Easy-peasy, right? Drop bottom section (labeled #1) into tree stand, drop midsection (labeled #2) into bottom section, and then lower top section (labeled #3) into the midsection. Then lower limbs and lightly fluff branches. And voila: a tree.
Not. So. Fast.
With this tree, section #1 goes into the tree stand, and then everything comes to a dead stop, assembly wise. Because now it’s time to lower the first (and only the first) of section one’s four rings of limbs — leaving the three rings above it, still in the upright position, and aimed at the ceiling.
Moving right along (get serious) — they half read the directions and pictures (Linda), and half wing it (Dan). (Isn’t this always the way?) They discover that there are eight limbs, and that each limb is actually three-in-one (oh goody, more for the money!) The two additional limbs are tucked just under the main limb, like bird wings folded in (how sweet.)

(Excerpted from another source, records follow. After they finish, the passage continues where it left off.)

(1 1 1) L12 Cu<sub>3</sub>Pd surface, d<sub>slab</sub> = 6.4 Å
functional: DFT (LDA)
work function: 5.3 eV

(0 0 1) intermetallic CoCu<sub>3</sub> surface [#15], d<sub>slab</sub> = 5.3 Å
functional: DFT (PBEsol)
work function: 4.8 eV

(0 0 1) NaCl-type ScSb surface, d<sub>slab</sub> = 11.8 Å
functional: DFT (PBE)
work function: 4.3 eV

Sb<sub>2</sub>Te<sub>3</sub>, bromine on the tellurium site (6-fold site) in a sheet, 4.76% Br substitution
functional: PW91
work function: 3.9 eV

(1 0 0) rutile IrO<sub>2</sub> surface, d<sub>slab</sub> = 11.3 Å
functional: r2SCAN+rVV10
work function: 6.2 eV

(1 1 0) intermetallic HfTi<sub>3</sub> surface [#123], d<sub>slab</sub> = 8.5 Å
functional: DFT (LDA)
work function: 3.5 eV

ZrS [P4/nmm], (110) surface, 7.7 Å film
functional: DFT (PBE)
work function: 3.0 eV

Ni<sub>2</sub>PClBr<sub>2</sub> [#25], ultrathin sheet, 2-layer stack
functional: PBE+D3(BJ)
remark: doubtful
work function: 5.6 eV

PdTe (palladium telluride), (11-20) thin film, roughly 10 angstroms thick
functional: DFT (LDA)
work function: 5.1 eV

Fe<sub>2</sub>STe, ultrathin sheet
functional: DFT (r2SCAN)
remark: doubtful
work function: 4.9 eV

NbWMo [P3m1], (11-20) surface, 4.5 Å film
functional: DFT (r2SCAN)
work function: 4.4 eV

4H-Ag [P63/mmc], (0001) surface, 4.8 Å film
functional: RPBE
work function: 4.4 eV
experiment: Ag (Fm-3m): work function 4.74 eV

HfTiSi<sub>4</sub> (hafnium titanium silicide) [#22], (1 1 0)-oriented surface, d<sub>slab</sub> = 4.3 Å
functional: PW91
work function: 3.7 eV

AuIn4 [Ccce], (110) surface, 8.5 Å film
functional: DFT (PBEsol)
work function: 4.0 eV

(0 0 1) intermetallic InBi surface [#129], d<sub>slab</sub> = 9.8 Å
functional: DFT (PBE)
work function: 4.4 eV

CrMnAs<sub>2</sub> (chromium manganese arsenide), (010) thin film, ~12 Å thick, indexed on the ordered crystal's axes, outermost Cr replaced by V
functional: revPBE
work function: 3.0 eV

HfSnO<sub>4</sub> (hafnium tin oxide) [#65], (0 1 0)-oriented surface, d<sub>slab</sub> = 3.4 Å
functional: DFT (PBEsol)
work function: 5.9 eV

(1 0 0) famatinite-type Cu<sub>3</sub>SbSe<sub>4</sub> surface, d<sub>slab</sub> = 5.7 Å
functional: DFT (r2SCAN)
work function: 5.2 eV

(1 1 0) IrRuGeSi surface [#99], d<sub>slab</sub> = 8.2 Å
functional: AM05
work function: 4.9 eV

Hf<sub>4</sub>ZrN<sub>5</sub> (hafnium zirconium nitride) [#71], (0 1 0)-oriented surface, d<sub>slab</sub> = 4.5 Å
functional: DFT (PBEsol)
work function: 2.8 eV

(0 1 0) TiGeSi surface [#43], d<sub>slab</sub> = 8.6 Å
functional: vdW-DF-cx
work function: 4.0 eV

TiHf<sub>2</sub>Se<sub>3</sub>Te<sub>3</sub> [#8], ultrathin sheet, thickness 1 layer
functional: vdW-DF-C09
work function: 5.0 eV

YNi<sub>2</sub>P<sub>2</sub> (yttrium nickel phosphide) [#139], (1 0 0)-oriented surface, d<sub>slab</sub> = 3.8 Å
functional: DFT (PBEsol)
work function: 4.0 eV

intermetallic TiZr, (100) thin film, thickness ≈ 8 Å, indexed as {11-20} in the underlying hexagonal cell
functional: DFT (LDA)
work function: 3.4 eV

(0 1 0) intermetallic Ca<sub>2</sub>GaSn surface [#38], d<sub>slab</sub> = 4.5 Å
functional: DFT (PBE)
work function: 2.1 eV

niccolite (NiAs), (11-20)-oriented surface, d<sub>slab</sub> = 5.5 Å
functional: DFT (PBE)
work function: 4.8 eV

L12 TiZn3 [Pm-3m], (111) surface, 4.5 Å film
functional: DFT (PBE)
work function: 4.4 eV

(11-20) CSi<sub>3</sub> surface [#156], d<sub>slab</sub> = 8.5 Å
functional: DFT (LDA)
work function: 4.9 eV

(1 0 0) FeB-type TiSi surface, d<sub>slab</sub> = 12.9 Å
functional: DFT (PBEsol)
work function: 3.0 eV

Pd2InAs [Pmn21], (100) surface, 3.5 Å film
functional: DFT (LDA)
work function: 4.5 eV

MnFeCl<sub>4</sub> (manganese iron chloride) [#12], ultrathin sheet, thickness 1 layer
functional: rVV10
work function: 5.8 eV

(0 1 0) intermetallic W<sub>3</sub>Re surface [#71], d<sub>slab</sub> = 4.4 Å
functional: DFT (r2SCAN)
work function: 4.6 eV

Those two offshoots must be grasped, via handy dandy hinges (read: hidden), and pulled out to forty-five-degree angles, of each side of its main limb. Dan precedes Linda around the tree, cranking out two limbs at a time, until sixteen hidden limbs are revealed. Result: twenty-four limbs, all told. Just on the bottom ring. Which is the first of twelve rings, all told.
Linda thinks Okay, now we’re getting somewhere! Not even close. Now comes the (quote) time-consuming, booger-bear part (end quote). Right? She thinks: Oh, boy, have I got my work cut out for me … and I’m probably about to lose Dan in this process. Sure enough, Dan says “Ok, the next part is all yours. You’re better at it than I am.” She sends a baleful look his way. Thinks she would prefer looking at it as him needing more practice. Problem is, Dan doesn’t do time-consuming.
The “next part” — to which Dan refers — involves lifting, separating, and “fluffing” eleven individual branches on each limb. So, let’s see … twenty-four limbs, times eleven branches, is … 264 branches to manipulate. Only then will the first of the tree’s twelve rings be complete. And, though the tree narrows, the number of limbs stay about the same but get shorter and denser. Her eyes glaze.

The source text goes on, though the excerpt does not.